Send back exactly the lines from the opening line of the records below through the one with "Answer: magnetic moment 0.00 μ_B/atom".

┌──

Calculated properties

Task: estimate the LDA+U result for cesium manganese chloride (Pm-3m).
Answer: magnetic moment 0.00 μ_B/atom

Q: What does mBEEF give for Fe<sub>2</sub>Ni<sub>9</sub>Si (P4/mmm) (remark: doubtful: it includes the strain energy of another functional's geometry)?
A: The formation enthalpy is -0.24 eV atom⁻¹.

Task: estimate the HISS result for W<sub>2</sub>MoAl<sub>7</sub>Co (Cm).
Answer: density of electronic states g(E) within roughly 0.4 eV on either side of the Fermi level 0.275 states/eV per atom

Q: What does r²SCAN give for CoNi<sub>2</sub>Cu<sub>2</sub> (Imm2)?
A: The formation enthalpy is 0.07 eV atom⁻¹.

Q: What does DFT-LDA give for carbon diselenide (P4<sub>2</sub>/mnm) (remark: doubtful: it relaxed to a cell whose proportions differ from the given one's by over 8%)?
A: The m<sub>h</sub>* (harmonic average over directions) is 1.107 mₑ.

Experimentally, UTcC2 (Pnma) has a = 5.4, b = 3.22, c = 10.9 Å (on the paper's own axes).
Q: What does r²SCAN give for UTcC<sub>2</sub> (Pnma)?
A: The length of lattice vector a is 5.589 Å, the lattice constant b is 3.155 Å, the c-axis lattice parameter is 11.01 Å, the calculated density is 12.31 g/cm^3, the nearest-neighbor distance averaged over all atoms is 2.169 Å and the distance from uranium to the closest atom in its first coordination shell is 2.362 Å.

Q: What does HSE give for ordered Mg<sub>0.5</sub>Zn<sub>0.5</sub>Co<sub>2</sub>S<sub>4</sub> (F-43m) (-3% (111) biaxial strain)?
A: The length of lattice vector a is 9.537 Å, the calculated density is 4.463 g/cm^3, the nearest-neighbor distance averaged over all atoms is 2.247 Å, the distance from sulfur to the closest atom in its first coordination shell is 2.213 Å, the longest center-to-vertex distance in the S coordination polyhedron is 2.354 Å and the ε<sub>⊥</sub> (normal to the (111) plane) is 2.082 %.

Q: What does GGA-PBEsol give for Cs<sub>2</sub>CrF<sub>5</sub> (P4/mmm)?
A: The formation enthalpy is -2.81 eV atom⁻¹.

In the lab, unstrained Li2CN2 (I4/mmm) shows a volume of 11.78 Å³/atom (diffraction).
Q: What does PET-OMat-S (machine-learned potential) give for lithium cyanamide (I4/mmm) (+0.5% (001) biaxial strain)?
A: The volume per atom is 12.0 Å3/atom.

Q: What does r²SCAN give for ordered Hf<sub>0.25</sub>Zr<sub>0.5</sub>Ti<sub>0.25</sub>O<sub>2</sub> (I4/mmm)?
A: The volume per atom is 10.5 Å3/atom.

Q: What does PET-OMat-S (machine-learned potential) give for CrRu<sub>2</sub>ZnHg (Pmmn) (remark: without LO-TO splitting)?
A: The ω<sub>max</sub>(Γ) is 281 cm-1.

Q: What does r2SCAN+D3(BJ) give for C<sub>8</sub>H<sub>9</sub>NTe (P-1)?
A: The formation enthalpy is -0.03 eV atom⁻¹.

Computed values

Ba2 Ga1 In1 O5 in Cmc2_1, no. 36 by r²SCAN -> mean Bader basin volume V_Bader of Ba 22.8 Å^3, mean Bader basin volume V_Bader of In 12.5 Å^3, mean Bader basin volume V_Bader of Ga 9.2 Å^3, mean Bader basin volume V_Bader of O 15.2 Å^3
Ga1 Mg1 Sm1 in P-62m, no. 189 by r²SCAN -> formation energy -0.58 eV/atom
Nb6GaSn in Amm2 by r²SCAN -> position of the reflectivity dip 430 nm, dip reflectivity R_dip 51 %
Co1 K2 O6 Pd2 in C2/m, no. 12 by r²SCAN+U shifted to the HSE06 gap -> long-wavelength refractive index 2.38, high-frequency dielectric constant 5.68, refractive index at a wavelength of 589 nm 2.66, optical anisotropy Δn in the long-wavelength limit 0.423, refractive-index anisotropy at 589 nm 0.610, direct-transition absorption onset at α = 1 × 10⁴ cm⁻¹ 2.29 eV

└──

» TASK ANSWER
Calculated properties

Task: estimate the LDA+U result for cesium manganese chloride (Pm-3m).
Answer: magnetic moment 0.00 μ_B/atom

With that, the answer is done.